Michelle Marquardt, Head of Prices Statistics at the ABS, said the quarterly increase of 1.8 per cent was the second-highest since the introduction of the GST, following on from a 2.1 per cent increase last quarter.
“Shortages of building supplies and labour, high freight costs and ongoing high levels of construction activity continued to contribute to price rises for newly built dwellings.
“The CPI’s automotive fuel series reached a record level for the fourth consecutive quarter, with fuel prices rising strongly over May and June, following a fall in April due to the fuel excise cut.”

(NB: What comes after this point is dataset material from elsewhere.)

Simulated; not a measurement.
{"formula": "K5HBr4", "space_group": "I4/mmm", "property": "effective masses", "method": {"name": "r²SCAN+rVV10 without spin–orbit coupling or phonons, as the bare bands' conductivity masses, averaged over each edge's carriers at 300 K", "program": "The DFT code and BoltzTraP2 26.3.1", "known_error": "We have no test on bands as narrow as its holes', whose masses depend strongly on the functional, and whose real carriers often hop as small polarons, while in our tests the electrons' masses of 12 semiconductors were 8% off HSE06's."}, "notes": ["A carrier's mass is the harmonic mean over directions.", "The distance to the next band is the least at one k-point, among the states within 0.1 eV of the edge.", "Values are capped at 50 mₑ. A heavier mass is only rough, and the interpolation's noise can make it far too light.", "Coordinates of k are in the reciprocal axes of the conventional cell.", "The remaining notes are on the crystal's structure and ground state.", "The gap in r²SCAN+rVV10 is typically 20 to 30% too narrow, by our tests."], "values": {"electron_mass_mₑ": 0.45, "electron_masses_by_direction_mₑ": {"in the ab plane": 0.42, "along c": 0.54}, "electron_density_of_states_mass_mₑ": 0.44, "effective_density_of_conduction_states_at_300_K_per_cm3": 7.4e+18, "conduction_bottom_at": "zone-boundary point k = (0, 0, 1)", "distance_to_the_next_conduction_band_eV": 0.53, "hole_mass_mₑ": 9.7, "hole_masses_by_direction_mₑ": {"in the ab plane": 6.5, "along c": "over 50"}, "hole_density_of_states_mass_mₑ": 10, "effective_density_of_valence_states_at_300_K_per_cm3": 8e+20, "valence_top_at": "zone-boundary point k = (0.5, 0.5, 0.5)", "distance_to_the_next_valence_band_eV": 1.7}, "structure": {"cell": {"a": 4.572, "c": 31.931}, "sites": [["K", "2a", 0, 0, 0], ["K", "4e", 0, 0, 0.2001], ["K", "4e", 0, 0, 0.4073], ["H", "2b", 0, 0, 0.5], ["Br", "4e", 0, 0, 0.0987], ["Br", "4e", 0, 0, 0.3027]], "relaxed_in": "r²SCAN+rVV10", "starting_structure": "a calculated one from the Alexandria database"}, "ground_state": {"method": "r²SCAN+rVV10", "program": "dft", "energy_above_hull_meV_per_atom": 27, "magnetic_order": "none"}, "notes_on_the_results": {"notes": ["Holes, whose edge lies at the zone-boundary point k = (0.5, 0.5, 0.5): 6.45 mₑ in the ab plane and 20000 along c, with a harmonic mean of 9.67. Their density-of-states mass, with all bands and valleys, is 10.1 mₑ. At the edge's own wavevector, the next band lies 1.90 eV lower. Among the states within 0.1 eV of the edge, that vertical distance falls to about 1.70 eV."]}, "run_times": {"this_property": ["r²SCAN+rVV10 single point with band energies (10 atoms, 25 k-points, bands at 30 k-points): 13 s on 4 vCPUs (Intel Xeon).", "r²SCAN+rVV10 single point with band energies, 4 runs (10 atoms, 25 k-points): from 6 s (bands at 48 k-points) to 19 s (bands at 320 k-points) on 16 vCPUs, summing to 42 s.", "BoltzTraP2, band interpolation and Boltzmann transport (10 atoms, 3 bands, 161 irreducible k-points): 2 s on 4 vCPUs (AMD EPYC).", "Together these used 12 vCPU-minutes."]}}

0.0318], ["Si", 0.9957, 0.0215, 0.004], ["Si", 0.2965, 0.1104, 0.0048], ["Si", 0.2027, 0.3908, 0.0034], ["Si", 0.5078, 0.4697, 0.9928], ["Si", 0.3881, 0.8283, 0.9992], ["Si", 0.7004, 0.8926, 0.0019], ["Si", 0.606, 0.1779, 0.0037], ["Si", 0.8974, 0.3059, 0.0019], ["Si", 0.7985, 0.5991, 0.0003], ["Si", 0.0994, 0.6821, 0.9875], ["O", 0.1439, 0.3828, 0.4882], ["O", 0.5623, 0.0834, 0.5547], ["O", 0.3975, 0.7543, 0.7825], ["Zr", 0.5639, 0.3366, 0.8957], ["Zr", 0.494, 0.2322, 0.5989], ["Zr", 0.9706, 0.3424, 0.7546], ["O", 0.756, 0.882, 0.6549], ["O", 0.7063, 0.3323, 0.8384], ["O", 0.5081, 0.5164, 0.8517], ["O", 0.2906, 0.0058, 0.7122], ["O", 0.1212, 0.8315, 0.7557], ["O", 0.9251, 0.7139, 0.6086], ["O", 0.2772, 0.3327, 0.7969], ["O", 0.3919, 0.2448, 0.8824], ["O", 0.9658, 0.1266, 0.5755], ["O", 0.8302, 0.6132, 0.8579], ["Zr", 0.1112, 0.2758, 0.5452], ["Zr", 0.7629, 0.8373, 0.8514], ["O", 0.7548, 0.0212, 0.8235], ["O", 0.8626, 0.9401, 0.8987], ["O", 0.6147, 0.6081, 0.6897], ["Zr", 0.5463, 0.8684, 0.5458], ["O", 0.7246, 0.2679, 0.576], ["Zr", 0.6511, 0.3816, 0.7061], ["O", 0.5754, 0.791, 0.8716], ["Zr", 0.3827, 0.565, 0.6661], ["O", 0.7952, 0.4746, 0.6394], ["O", 0.5443, 0.5325, 0.7657], ["Zr", 0.9223, 0.927, 0.6133], ["O", 0.2963, 0.5237, 0.724], ["Zr", 0.7692, 0.1152, 0.532], ["O", 0.4422, 0.1498, 0.4631], ["O", 0.378, 0.4574, 0.4651], ["O", 0.0344, 0.5465, 0.7907], ["Zr", 0.7271, 0.674, 0.6337], ["O", 0.3005, 0.2557, 0.5691], ["O", 0.9454, 0.6491, 0.4647], ["O", 0.5, 0.5124, 0.9383], ["O", 0.0211, 0.3959, 0.5899], ["Zr", 0.2007, 0.2384, 0.8557], ["O", 0.4633, 0.7874, 0.4895], ["O", 0.6892, 0.216, 0.6617], ["Hf", 0.7451, 0.0493, 0.7053], ["O", 0.5874, 0.9548, 0.7332], ["O", 0.1134, 0.4048, 0.8823], ["Zr", 0.8714, 0.2742, 0.6265], ["Zr", 0.3507, 0.5249, 0.7893], ["O", 0.798, 0.476, 0.7544], ["O", 0.3413, 0.9765, 0.9759], ["Zr", 0.2395, 0.8552, 0.8126], ["O", 0.1219, 0.9188, 0.6464], ["O", 0.8816, 0.9631, 0.466], ["O", 0.9868, 0.2544, 0.8162], ["O", 0.651, 0.9555, 0.4886], ["Zr", 0.3306, 0.1689, 0.7508], ["O", 0.052, 0.9012, 0.9715], ["O", 0.0292, 0.8039, 0.8403], ["O", 0.7148, 0.2358, 0.4666], ["O", 0.7477, 0.7471, 0.9752], ["O", 0.9984, 0.3759, 0.6818], ["O", 0.9337, 0.2445, 0.4967], ["O", 0.649, 0.0359, 0.9769], ["O", 0.493, 0.4033, 0.6449], ["Zr", 0.0779, 0.0001, 0.7102], ["Zr", 0.5554, 0.7582, 0.7389], ["O", 0.249, 0.2488, 0.9763], ["O", 0.5016, 0.2704, 0.7337], ["O", 0.724, 0.2149, 0.9108], ["Hf", 0.6957, 0.5175, 0.8137], ["O", 0.5552, 0.3101, 0.9735], ["O", 0.2226, 0.7435, 0.4655], ["O", 0.1569, 0.0554, 0.4652], ["Zr", 0.3336, 0.9238, 0.6441], ["Zr", 0.9417, 0.7181, 0.7571], ["O", 0.1637, 0.5264, 0.9756], ["O", 0.3742, 0.8826, 0.5812], ["O", 0.071, 0.0994, 0.8835], ["O", 0.4336, 0.0999, 0.6421], ["O", 0.7823, 0.9318, 0.5638], ["O", 0.6017, 0.704, 0.5851], ["O", 0.0636, 0.6942, 0.9296], ["O", 0.8028, 0.227, 0.7375], ["O", 0.4222, 0.7707, 0.6796], ["Zr", 0.0243, 0.5482, 0.643], ["O", 0.2805, 0.059, 0.8077], ["O", 0.7357, 0.7368, 0.7836], ["Zr", 0.4211, 0.683, 0.8925], ["O", 0.6559, 0.5508, 0.4646], ["O", 0.4142, 0.7354, 0.9565], ["Hf", 0.0691, 0.9002, 0.9035], ["O", 0.9484, 0.6627, 0.6959], ["O", 0.9484, 0.163, 0.9765], ["Zr", 0.0436, 0.5813, 0.8618], ["O", 0.2184, 0.5936, 0.6306], ["O", 0.8475, 0.4503, 0.9747], ["O", 0.1211, 0.1904, 0.7347], ["O", 0.893, 0.9327, 0.7361], ["O", 0.9266, 0.0884, 0.6629], ["Zr", 0.8484, 0.1553, 0.8619], ["O", 0.256, 0.628, 0.8437], ["O", 0.2701, 0.8602, 0.8812]]}, "definitions": "The barrier for holes is the channel's valence edge less the insulator's, and that for electrons is the insulator's conduction edge less the channel's. By our own rule, the glass's valence edge passes over one filled level for every 20 anions, which in oxides usually puts it 0.2 to 0.7 eV under the highest, and with nitrogen can put it further. Its conduction edge passes over up to as many empty levels that are spread over fewer than ten atoms.", "run_times": ["r²SCAN and HSE06 on the channel's crystal in our DFT code (8 atoms): 9 s on 16 vCPUs (AMD EPYC).", "melt, quench and vibrations of the glass with PET-MAD, 6 runs (99 atoms): 2,124 to 2,845 s each on 4 vCPUs (AMD EPYC).", "r²SCAN relaxation of the glass in our DFT code, 6 runs (99 atoms): 138 to 307 s each on 16 vCPUs (AMD EPYC).", "levels of the glass in our DFT code, once with HSE06 and twice with dielectric-dependent PBE0, 6 runs (99 atoms): 221 to 571 s each on 16 vCPUs (AMD EPYC, Intel Xeon).", "melt and quench of the insulator on the channel with PET-MAD, 10 runs (231 atoms): 583 to 1,008 s each on 16 vCPUs (AMD EPYC, Intel Xeon).", "r²SCAN relaxation of the stack in our DFT code, 10 runs (231 atoms): 74 to 255 s each on 16 vCPUs (AMD EPYC, Intel Xeon)."]}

Annual price inflation for new dwellings is currently the highest recorded “since the series commenced in 1999”, Ms Marquardt added.
Rents on the rise
Residential rents had been in decline on an annual basis in Sydney and Melbourne but the latest CPI data points to a turnaround that may help placate landlords seeking refuge from rising mortgage rates but offers no respite to renters already struggling to even find somewhere to live in the face of record low vacancy rates.
Melbourne and Sydney were up 0.2 and 0.4 per cent respectively, but both were down a similar amount over the year.
The other capitals continued to record strong price rises in the June 2022 quarter, with increases in rents seen for both houses and other dwellings, reflecting those historically low vacancy rates.
Perth and Darwin rents have taken off 9.1 and 11.4 per cent respectively over the year, well ahead of the next biggest increase (Hobart, 6.2 per cent). Over the past quarter, it was again Perth and Darwin leading the charge, with rent hikes of 2.1 and 1.9 per cent, followed by Hobart (1.8 per cent), Canberra (1.5 per cent), Adelaide (1.2 per cent) and Brisbane (1.1 per cent).
Housing as an overall expense was the second largest sector in terms of price rises, with a quarterly movement of 2.5 per cent, behind clothing and footwear at 3.5 per cent and equal to the furnishings and household items and services category.
RBA looking on eagerly
The RBA’s inflation target of 2-3 per cent is so far from current reality that it will inevitably raise interest again on Tuesday (2 August), with another double whammy 0.5 per cent hike looking unavoidable as it tries to suppress consumer spending and demand, and therefore inflation.
If the RBA increases the cash rate by 0.50 percentage points, the average owner-occupier with $500,000 debt and 25 years remaining will see their monthly repayments rise by $140.
If the RBA hikes by 0.50 percentage points next Tuesday, and it’s passed on in full by lenders, the average variable customer will see their rate rise by a total of 1.75 percentage points in four months.
If this happens, someone with $500,000, 25-year loan before the hikes began, would see their monthly repayments rise by a total of $472.
The rate hikes are not likely to end next month with inflation expected to continue to climb until the end of the year.
ANZ is now forecasting the cash rate could hit 3.35 per cent by November, while Westpac is forecasting the cash rate will hit this mark in February 2023.
RateCity.com.au research director, Sally Tindall, said more pain is on the way for the one-in-three households with a home loan.
“Australia isn’t the only country with an inflation problem; central banks around the world are moving quickly to try to contain the inflation beast, with hefty hikes to official rates.
“The US Federal Reserve, which is currently grappling with an even bigger inflation problem, is widely tipped to hike official rates by another 0.75 percentage points this week, taking the range to 2.25 per cent – 2.50 per cent.
“Every other week families are finding their grocery bills are growing, the car is more expensive to fill up and the cost of their takeaway coffee keeps hitting record highs.
“In the face of rising costs on all fronts, many families will need to start making significant cutbacks.
“People should really start putting pen to paper to come up with a financial strategy to get them through the next 12 months.
For some households it’ll be a few nips and tucks to their budgets, but for others it’ll involve making tough decisions,” she said.